On Feb 12, 2006, at 1:21 PM, Chris Bare wrote:
The AVRISP is now the AVRISP mkII. However, as far as I know, it only programs Atmel AVR 8-bit MCUs. It might be on the Gumstix site because they offer the Robostix, which is based on an ATmega128 and has a connector to mate with the Gumstix.Right, I'm interested in the Robostix, not the Gumstix. So does the AVRISP mkII work OK with avrdude under linux?I see digikey has an ATAVRISP2 listed, but no price/not in stock. Do you know ofanother vendor that sells online and has them in stock?
Probably works fine, but I use Mac OS X. The AVARISP only has USB, so there might be issues if you can't get USB to work. I think it works well, from what I've inferred.
You can program the Atmel AVR in C on a PC and download to it via AVRISP or (much better for debugging) JTAGICE mkII (about $300).What software works with the JTAGICE mkII under linux?

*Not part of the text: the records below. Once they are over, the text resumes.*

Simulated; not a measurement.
{"formula": "Cu2WS4", "space_group": "I-42m", "property": "point defect", "of": {"defect": "Nb on W's site"}, "method": {"name": "DD-RSH-CAM supercell at one k-point, with the atoms held where r²SCAN+rVV10 left them after a search in PBEsol, and corrected for its size", "program": "VASP 6.6.1, with our DFT code for the band gap and the permittivities, and pydefect 0.10.1 for the correction", "known_error": "Four deep acceptors' levels were 0.4 to 1.2 eV deeper than measured."}, "notes": ["Charges from +1 to −1 were calculated, in a supercell of 56 atoms whose images lie 10.8 Å apart. There, at one mean-value k-point, away from Γ, VASP relaxed nine defect structures with PBEsol, and then, with r²SCAN+rVV10, the best at each charge that the defect held. A relaxation stops, often at its first step in the second functional, once it is predicted to gain under 4 meV more in the first or 8 meV in the second, and that gain is counted. One that runs out of steps may have up to 50 meV left. The size correction (after Kumagai and Oba) uses a static permittivity of 5.0 to 7.5 by axis.", "Where Nb has a partly filled d or f shell, its levels are less sure, since its structures and spins come from semilocal functionals, and a hybrid too can misplace such a shell.", "Each charge's spin was chosen at a k-point that splits degenerate levels, and in PBEsol unless another came close there, so a higher one may be the true one. Only the nearest neighbours are listed, so longer bonds may be left out.", "The remaining notes are on the crystal's structure and ground state.", "r²SCAN+rVV10 puts Cu's and Ag's filled d levels too high, so such a compound's gap is typically 0.6 to 1.1 eV too narrow, and can close."], "caution": "Some of these results are doubtful; see the notes after them.", "values": {"host_band_gap_eV": 2.8, "stable_charges": [1, 0, -1], "transition_levels": [{"charges": "+1/0", "above_valence_band_eV": 0.44, "below_conduction_band_eV": 2.37}, {"charges": "0/-1", "above_valence_band_eV": 0.73, "below_conduction_band_eV": 2.07}]}, "structure": {"cell": {"a": 5.393, "c": 10.119}, "sites": [["Cu", "4c", 0, 0.5, 0], ["W", "2a", 0, 0, 0], ["S", "8i", 0.239, 0.239, 0.1274]], "relaxed_in": "r²SCAN+rVV10", "starting_structure": "a measured one from the Crystallography Open Database"}, "ground_state": {"method": "r²SCAN+rVV10", "program": "our DFT code", "energy_above_hull_meV_per_atom": 39, "magnetic_order": "none"}, "repeats": [{"of": "the study of a defect in DD-RSH-CAM", "report": ["Our DFT code repeated one DD-RSH-CAM run for each charge that counts, on the structure that was picked from VASP's runs, with its own PAW files. Counting from the valence-band top, it has (+1/0) at 0.15 eV (0.44 eV); (0/−1) at 0.98 eV (0.73 eV). VASP's values are in brackets. The gap, the step from the supercell's k-point to the true valence-band top and the permittivity weren't repeated. Our DFT code's orbitals weren't examined, so VASP's runs decide which states count."], "run_times": {"this_calculation": ["Our DFT code, DD-RSH-CAM single point, 4 runs (56 atoms, 1 k-point): from 5.2 min (charged cell) to 76 min (spin-polarised) on 16 vCPUs (AMD EPYC), summing to 2.5 h.", "pydefect, finite-size charge corrections, 2 runs: 2 s each on 4 vCPUs.", "Our DFT code, r²SCAN+rVV10 single point with band energies (7 atoms, 147 k-points, bands at 26 k-points): 9 s on 4 vCPUs (AMD EPYC).", "Together these used 40 vCPU-hours."]}}], "notes_on_the_results": {"notes": ["VASP then ran DD-RSH-CAM on three of the defect's structures and on the perfect cell, with the atoms held. Those are the states that were stable in r²SCAN or might become so, with any other spin that lay lowest in PBEsol but that neither of the two could hold, and the hybrid hasn't tested any other charge. The valence-band top is the perfect cell's highest level, moved by r²SCAN's step from its k-point to the true top, and the gap of 2.8 eV is DD-RSH-CAM's by our DFT code. These values leave out spin–orbit coupling, which narrows the ground state's gap by 0.02 eV. DD-RSH-CAM's share of exact exchange falls from 100% at short range to 16% at long range, which is the inverse of the crystal's electronic permittivity, and is half way between at 0.4 Å. Where a band edge is made of d levels whose shell isn't full, DD-RSH-CAM's gap can be far too wide: by 1 to 3 eV in the monoxides from MnO to NiO (Liu et al., 2020, J. Phys.: Condens. Matter 32, 015502). In our tests it is 0.7 eV too wide in TiO₂, whose shell is empty, and in LiCoO₂, whose cobalt has no moment, it is 6.5 eV where HSE06 gives 4.2. In our tests DD-RSH-CAM gives Cu₂O its measured gap, but makes those of CuCl, CuBr and CuI 0.5 to 0.8 eV too wide.", "As the Fermi level rises through the gap, the defect's charge goes from +1 to 0, then −1. (+1/0) lies 0.44 eV above the valence-band top and 2.37 eV below the conduction-band bottom. (0/−1) lies 0.73 eV above the valence-band top and 2.07 eV below the conduction-band bottom.", "Counting from the valence-band top, the study from r²SCAN+rVV10's energies, in HSE06's gap of 2.3 eV, has (0/−1) at 0.79 eV. That puts (0/−1) 1.54 eV below HSE06's conduction-band bottom.", "At a charge of −1, it has 4 S at 2.32 Å and 4 Cu at 2.72 Å, where W had 4 S at 2.23 Å and 4 Cu at 2.70 Å. At a charge of 0, with one unpaired electron and 40% of the atoms' spin on two S and one Nb, it has 4 S at 2.30 Å and 4 Cu at 2.72 Å, where W had 4 S at 2.23 Å and 4 Cu at 2.70 Å. At a charge of +1, with two unpaired electrons and 76% of the atoms' spin on two Cu, it has 4 S at 2.31 Å and 4 Cu at 2.72 Å, where W had 4 S at 2.23 Å and 4 Cu at 2.70 Å.", "At a charge of +1, DD-RSH-CAM leaves a force of 1.8 eV/Å, net of any in the perfect cell, on an atom, so that state might gain up to some tenths of an eV by relaxing."]}, "run_times": {"this_property": ["Our DFT code, r²SCAN DFPT permittivity and Born charges with their ground state (7 atoms, 5×5×5 k-mesh, further k-points of its own for the field's response): 41 s on 4 vCPUs (Intel Xeon).", "Our DFT code, RPA@r²SCAN dielectric matrix at one q-point with its ground state (7 atoms, 4 k-points, 1,321 empty bands, 150 eV screening cutoff): 21 s on 16 vCPUs (AMD EPYC).", "Our DFT code, DD-RSH-CAM single point (7 atoms, 75 k-points): 30 s on 16 vCPUs (AMD EPYC).", "Our DFT code, DD-RSH-CAM's screened stand-in single point with band energies (7 atoms, 75 k-points, bands at 5 k-points): 61 s on 16 vCPUs (AMD EPYC).", "Our DFT code, r²SCAN single point, 2 runs (7 atoms): 7 s (75 k-points) and 10 s (245 k-points) on 4 vCPUs (AMD EPYC).", "Our DFT code, r²SCAN single point with band energies, 3 runs (7 atoms, 75 k-points): from 9 s (bands at 12 k-points) to 14 s (bands at 63 k-points) on 4 vCPUs (AMD EPYC), summing to 34 s.", "Our DFT code, HSE06 single point with band energies (7 atoms, 75 k-points, bands at 5 k-points): 45 s on 16 vCPUs (AMD EPYC).", "Our DFT code, r²SCAN single point with band energies (7 atoms, 147 k-points, bands at 4 k-points): 9 s on 4 vCPUs (AMD EPYC).", "Our DFT code, r²SCAN DFPT Γ-point phonons, permittivity and Born charges with their ground state (7 atoms, 5×5×5 k-mesh, further k-points of its own for the field's response): 22 s on 16 vCPUs (AMD EPYC).", "pydefect, finite-size charge corrections, 16 runs: 2 to 3 s each on 4 vCPUs (AMD EPYC), summing to 35 s.", "Its runs, timed or not, include those on the perfect crystal, and the semilocal search for the defect's structures."]}}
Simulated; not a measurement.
{"formula": "BaCuGa", "space_group": "P2_13", "property": "orbital make-up of the electronic states", "method": {"name": "r²SCAN, with Löwdin's projections of the states", "program": "our DFT code", "known_error": "In our tests on 61 crystals, our DFT code and VASP agreed within 0.05 eV on a centre and 1 point on a share nine times in ten, but another choice of orbitals often changes a share by 10 to 60% of itself, and typically moves a centre by 0.1 eV, or by 0.3 for an early metal's d and 0.7 for a metal's p."}, "notes": ["Our DFT code projects the states on free atoms' orbitals, made orthogonal by Löwdin's method, and our own script averages over energy, so counts and shares are approximate.", "A shell's centre is the mean energy of the middle 80% of its filled states, over all its element's atoms, and its marks are the means around their 10% and 90% points. Its count includes its share of the bonds, so a formally empty shell has one too.", "Energies are from the Fermi level, and states are counted down to −12 eV, or −17 for Ba 5p, Ga 4s and Ga 4p. A shell may have gaps between its marks, so its centre is a mean and needn't be a level. Weight in a distant band can pull a mark far out, and the centre too.", "Densities of states are of both spins, and are converged to about 5%, except beside narrow peaks and in dips. Those at the Fermi level are averaged over about 0.1 eV, so beside a steep edge they take in its tail.", "The rest of the states lies in shells that aren't named, such as most elements' outer s, or in no orbital, as between the atoms. Most metals' empty p shells aren't projected on, so their neighbours' counts and shares take in part of that weight.", "The empty d shell of Ba is projected on for the shares, and not for the counts.", "The d shell of Ba is wide enough to take in part of the neighbours' states, so its weight at the Fermi level can be too high.", "These states are calculated without spin–orbit coupling, which would split Ba 5p."], "structure": {"cell": {"a": 6.752}, "sites": [["Ba", "4a", 0.1063, 0.1063, 0.1063], ["Cu", "4a", 0.8413, 0.8413, 0.8413], ["Ga", "4a", 0.4045, 0.4045, 0.4045]], "relaxed_in": "r²SCAN", "starting_structure": "a calculated one from the Alexandria database"}, "values": {"filled_shells": {"Ba 5p": {"electrons_per_atom": 6.0, "centre_eV": -13.87, "lower_mark_eV": -14.2, "upper_mark_eV": -13.5}, "Cu 3d": {"electrons_per_atom": 9.7, "centre_eV": -3.11, "lower_mark_eV": -3.5, "upper_mark_eV": -2.8}, "Ga 4s": {"electrons_per_atom": 1.6, "centre_eV": -6.0, "lower_mark_eV": -7.2, "upper_mark_eV": -1.9}, "Ga 4p": {"electrons_per_atom": 2.9, "centre_eV": -1.7, "lower_mark_eV": -4.9, "upper_mark_eV": -0.3}}, "states_at_the_fermi_level_per_eV_per_atom": 0.24, "mean_states_per_eV_per_atom_in_ranges_from_the_fermi_level": {"−1.5 to 0 eV": 0.58, "−0.3 to 0 eV": 0.53, "0 to 0.3 eV": 0.14, "0 to 1.5 eV": 0.6}, "shares_at_the_fermi_level_percent": {"Ba 5d": 42, "Ga 4p": 41, "Cu 3d": 6, "Ga 4s": 2, "the rest": 9}, "states_at_the_fermi_level_per_eV_per_atom_of_its_element": {"Ba 5d": 0.3, "Cu 3d": 0.04, "Ga 4s": 0.014, "Ga 4p": 0.29}}, "ground_state": {"method": "r²SCAN", "program": "our DFT code", "energy_above_hull_meV_per_atom": 0, "magnetic_order": "none"}, "notes_on_the_results": {"notes": ["Within 1.5 eV of the Fermi level the density of states, per eV and atom and averaged over about 0.1 eV, is highest (0.92) at +1.05 eV. Within 1.5 eV of the Fermi level it is lowest (0.14) at +0.15 eV."]}, "run_times": {"this_property": ["Our DFT code, r²SCAN single point with density of states, 2 runs (12 atoms, 6×6×6 k-mesh, 10×10×10 k-mesh for the density of states): 34 to 37 s each on 16 vCPUs (AMD EPYC).", "Of these, the runs added for the analysis of the shells (methods run: r²SCAN) used 9.9 vCPU-minutes.", "Of these, the runs added for the analysis of the Fermi level (methods run: r²SCAN) used 9.1 vCPU-minutes.", "A calculation may also rest on runs that weren't added for it."]}}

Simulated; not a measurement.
{"formula": "Ti2Ta4C3S3", "space_group": "C2/c", "property": "relaxed structure and formation energy", "method": {"name": "r²SCAN", "program": "dft", "known_error": "On compounds other than oxides and halides in our tests, it missed measured formation enthalpies by 0.06 eV per atom and volumes by 1.6% on average. Its competing phases and elements may have used any of our builds. Put on one zero, their energies agreed within 0.13 meV per atom in nine of ten, but about one magnetic run in fifty ended in another state."}, "notes": ["A learned potential took the relaxation's first steps, and DFT finished it. No distortion of lower symmetry was looked for, except any that an order of spins or orbitals brings, so the crystal may be unstable against one.", "The values with spin–orbit coupling rest on a further run, with no atom moved. All the others leave it out.", "The hull is built from a list of measured and predicted phases of these elements, in the same method. Most of those were relaxed by a learned potential and then loosely by DFT, which in a few left the potential's cell as it was.", "In our tests the cohesive energies of 22 transition metals missed by 0.4 eV per atom on average, and a compound carries its elements' errors in proportion.", "The states at the Fermi level are averaged over about 0.1 eV.", "A label such as Ta1 counts that element's sites, in the structure's order.", "Our list of phases has no other structure of this formula, so none was compared."], "structure": {"cell": {"a": 9.851, "b": 5.695, "c": 11.811, "beta": 106.17}, "sites": [["Ti", "8f", 0.0503, 0.0822, 0.9041], ["Ta", "8f", 0.1147, 0.415, 0.0942], ["Ta", "8f", 0.2195, 0.4175, 0.4058], ["C", "4c", 0.25, 0.25, 0], ["C", "8f", 0.0817, 0.2455, 0.5], ["S", "4e", 0, 0.5868, 0.25], ["S", "8f", 0.1649, 0.0818, 0.2499]], "relaxed_in": "r²SCAN", "before_relaxation": {"source": "a calculated one from the Open Quantum Materials Database", "space_group": "C2/c", "cell": {"a": 9.859, "b": 5.692, "c": 11.878, "beta": 106.06}, "sites": [["Ti", "8f", 0.0498, 0.0819, 0.9038], ["Ta", "8f", 0.1149, 0.4135, 0.0953], ["Ta", "8f", 0.2199, 0.4179, 0.4047], ["C", "4c", 0.25, 0.25, 0], ["C", "8f", 0.0825, 0.2477, 0.5], ["S", "4e", 0, 0.5875, 0.25], ["S", "8f", 0.1643, 0.0806, 0.2502]]}}, "values": {"formation_energy_eV_per_atom": -1.068, "energy_above_hull_meV_per_atom": 51, "cohesive_energy_eV_per_atom": 7.14, "band_gap_eV": 0.0, "states_at_fermi_level_per_eV_per_atom": 0.3, "unenhanced_sommerfeld_coefficient_mJ_per_K2_per_mol_of_atoms": 0.71, "density_g_per_cm3": 9.93, "volume_Å3_per_atom": 13.26, "magnetic_order": "none", "formation_energy_with_spin_orbit_eV_per_atom": -1.063, "band_gap_with_spin_orbit_eV": 0.0, "states_at_fermi_level_with_spin_orbit_per_eV_per_atom": 0.3, "dimensions_of_bonding": 3, "is_polar": false, "nearest_neighbours_Å": {"Ti–C": 2.16, "Ta–C": 2.17, "Ti–S": 2.56}, "neighbours": {"Ti": "3 C (2 at 2.16 and 1 at 2.20 Å), 3 S (1 at 2.56 and 2 at 2.57 Å), 8 Ta (2 at 2.87 and 6 at 3.26 to 3.30 Å) and 2 Ti at 2.87 and 3.50 Å [TiC₃S₃ octahedron, angles 79 to 97°]", "Ta1 and Ta2": "3 C at 2.17 to 2.21 Å, 3 S at 2.59 to 2.60 Å, 6 Ta (2 at 2.86 and 4 at 3.27 to 3.54 Å) and 4 Ti (1 at 2.87 and 3 at 3.26 to 3.30 Å) [TaC₃S₃ octahedron, angles 79 to 98°]", "C1": "4 Ta at 2.17 Å and 2 Ti at 2.20 Å", "C2": "2 Ti at 2.16 Å and 4 Ta (2 at 2.17 and 2 at 2.21 Å)", "S1 and S2": "2 Ti at 2.56 to 2.57 Å and 4 Ta at 2.59 to 2.60 Å"}, "lowest_mixture_of_other_formulas": [{"formula": "Ta4C3", "space_group": "R-3m", "share_of_atoms": 0.424, "formation_energy_eV_per_atom": -0.715, "structure_is_from": "our own calculations"}, {"formula": "TiTa3S6", "space_group": "P6_322", "share_of_atoms": 0.303, "formation_energy_eV_per_atom": -1.408, "structure_is_by_analogy": true}, {"formula": "Ti2CS", "space_group": "P6_3/mmc", "share_of_atoms": 0.273, "formation_energy_eV_per_atom": -1.427, "structure_is_from": "the Materials Project"}], "energy_above_that_mixture_meV_per_atom": 51}, "notes_on_the_results": {"notes": ["Through its 3 C and 3 S, Ti shares a face with 1 Ti, edges with 1 Ti and 8 Ta, and corners with 1 Ti (Ti–C–Ti 180°) and 8 Ta. Through its 3 C and 3 S, each Ta shares a face with 1 Ta, edges with 4 Ti and 5 Ta, and corners with 4 Ti and 5 Ta (Ta–C/S–Ta 136 to 180°).", "The formation energy is relative to ω-Ti (lower in r²SCAN than its usual form), bcc Ta, graphite and orthorhombic S₈.", "No lower state came from starting with parallel or opposed spins."]}, "run_times": {"relaxation_and_ground_state": ["The learned potential PET-MAD, first guess at the structure, which DFT may not use (24 atoms): 11 s on 4 vCPUs (Intel Xeon).", "r²SCAN single point (24 atoms, 32 k-points, spin-polarised): 20 s on 4 vCPUs (AMD EPYC).", "r²SCAN single point, 11 runs: from 8 s (24 atoms, 96 k-points, light settings) to 48 s (48 atoms, 54 k-points, spin-polarised, light settings) on 16 vCPUs, summing to 4.7 min.", "r²SCAN relaxation, 2 runs (24 atoms): 24 s (144 k-points, 6 steps) and 36 s (288 k-points, 5 steps) on 16 vCPUs (AMD EPYC).", "r²SCAN single point with band energies (24 atoms, 144 k-points, bands at 194 k-points): 30 s on 16 vCPUs (AMD EPYC).", "r²SCAN single point with density of states (24 atoms, 64 k-points, 512-point k-mesh for the density of states): 22 s on 16 vCPUs (Intel Xeon).", "r²SCAN+SOC single point with density of states (24 atoms, 64 k-points, 512-point k-mesh for the density of states): 52 s on 16 vCPUs (AMD EPYC).", "Together these used 2.0 vCPU-hours."]}}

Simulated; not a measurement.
{"formula": "CsAlSiO4", "space_group": "Pna2_1", "property": "Pockels effect", "method": {"name": "r²SCAN perturbation theory for χ⁽²⁾, the Raman tensors, the Born charges and the vibrations at Γ, in a clamped cell at 0 K and at low optical frequency", "program": "The DFT code, with our own scripts for combining those by Veithen, Gonze and Ghosez's formula", "known_error": "In our tests on ten bulk crystals with gaps over 1.5 eV in r²SCAN, a main entry was typically 16% from the measured one and 0.6 to 1.3 times it, but three or four times off against films of AlN and GaN, and other entries were rougher."}, "notes": ["r is in Voigt's notation, with x, y and z along a, b and c. Symmetry gives the entries that aren't listed, and all change sign in the inverted crystal.", "Each largest value is over all polarisations of the light and directions of the field. The field's sense, which isn't given, is the one that makes r positive, and its parts' signs follow that.", "A field E changes the refractive index n by −n³rE/2.", "The remaining notes are on the crystal's structure and ground state.", "The gap in r²SCAN is typically 20 to 30% too narrow, by our tests."], "values": {"largest_r_pm_per_V": 0.49, "largest_n3r_pm_per_V": 1.94, "largest_n3r_over_the_permittivity_along_the_field_pm_per_V": 0.28, "of_the_largest_r": {"light_polarised": "at θ = 40° from z and φ = 0° from x", "field": "at θ = 52° from z and φ = 0° from x", "electrons_part_pm_per_V": 0.05, "ions_part_pm_per_V": 0.44, "clamped_permittivity_along_the_field": 6.85, "vibrations_that_give_most": [{"frequency_cm-1": 72, "part_pm_per_V": 0.52, "kinetic_energy": "41% on O, 37% on Cs, 11% on Si and 11% on Al"}, {"frequency_cm-1": 75, "part_pm_per_V": 0.28, "kinetic_energy": "42% on Cs and 40% on O"}, {"frequency_cm-1": 106, "part_pm_per_V": -0.22, "kinetic_energy": "68% on O, 12% on Al and 11% on Si"}]}, "r_pm_per_V": {"r42": 0.4, "r23": 0.39, "r51": -0.39, "r33": -0.37, "r13": -0.21}, "electrons_parts_pm_per_V": {"r42": 0.18, "r23": 0.18, "r51": 0.01, "r33": -0.15, "r13": 0.01}, "ions_parts_pm_per_V": {"r42": 0.22, "r23": 0.2, "r51": -0.39, "r33": -0.22, "r13": -0.22}, "refractive_indices_for_light_polarised": {"along a": 1.585, "along b": 1.585, "along c": 1.585}}, "measured": ["Measured on CsAlSiO4 (phase not stated): refractive index 1.574 (at 589 nm).", "Measured on CsAlSiO4 (phase not stated): refractive index 1.574 (at 589 nm, optically isotropic)."], "structure": {"cell": {"a": 8.938, "b": 9.445, "c": 5.435}, "sites": [["Cs", "4a", 0.0007, 0.2017, 0], ["Al", "4a", 0.1833, 0.5842, -0.0087], ["Si", "4a", 0.19, 0.4154, 0.491], ["O", "4a", 0.0099, 0.4116, 0.4908], ["O", "4a", 0.2483, 1.0132, 0.7661], ["O", "4a", 0.2474, 0.7563, 0.9552], ["O", "4a", 0.2481, 0.9808, 0.2486]], "relaxed_in": "r²SCAN", "starting_structure": "a measured one from the Crystallography Open Database"}, "ground_state": {"method": "r²SCAN", "program": "dft", "energy_above_hull_meV_per_atom": 0, "magnetic_order": "none"}, "notes_on_the_results": {"notes": ["The electrons' response keeps r²SCAN's own gap, which is about 5.4 eV on its k-mesh, though a mesh can miss the band edges. The cell is clamped, as above its acoustic resonances, so the part that a piezoelectric strain adds is left out.", "An assumed error of 0.06 eV/Å² in the force constants could change the largest r by about 0.12 pm/V.", "The product n³r is largest for about the same light and field as r.", "The ratio of n³r to the clamped permittivity along the field is largest for about the same light and field as r."]}, "run_times": {"this_property": ["r²SCAN DFPT Raman tensors and χ⁽²⁾ with their ground state (28 atoms, 12 k-points, 36-point k-mesh for the density and further k-points of its own for the field's response): 53 s on 16 vCPUs (AMD EPYC).", "r²SCAN DFPT Γ-point phonons, permittivity and Born charges with their ground state (28 atoms, 24 k-points, further k-points of its own for the field's response): 72 s on 16 vCPUs (AMD EPYC).", "Together these used 33 vCPU-minutes."]}}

The avr-gcc toolchain, avr-gdb, avarice. I've never gotten avrdude to work, but I've been able to do all I need with avarice (note that it uses a different set of pins; no SPI).
Like I said, I'm just trying to get started and am overwhelmed by both thenumber of choices and the incomplete information at the moment, so I appreciate your help.
You want to get the toolchain and related tools. I used this page as a guide. Things I did differently: I put everything under /usr/local/ avr (using --prefix=/usr/local/avr for the ./configure steps), and I got the latest version of each package. I also configured gcc to build both C and C++ compilers. I didn't bother with uisp (it's been superseded by avrdude) The page is Mac OS X-specific, but I suspect you'll need to make very few changes to get it to work.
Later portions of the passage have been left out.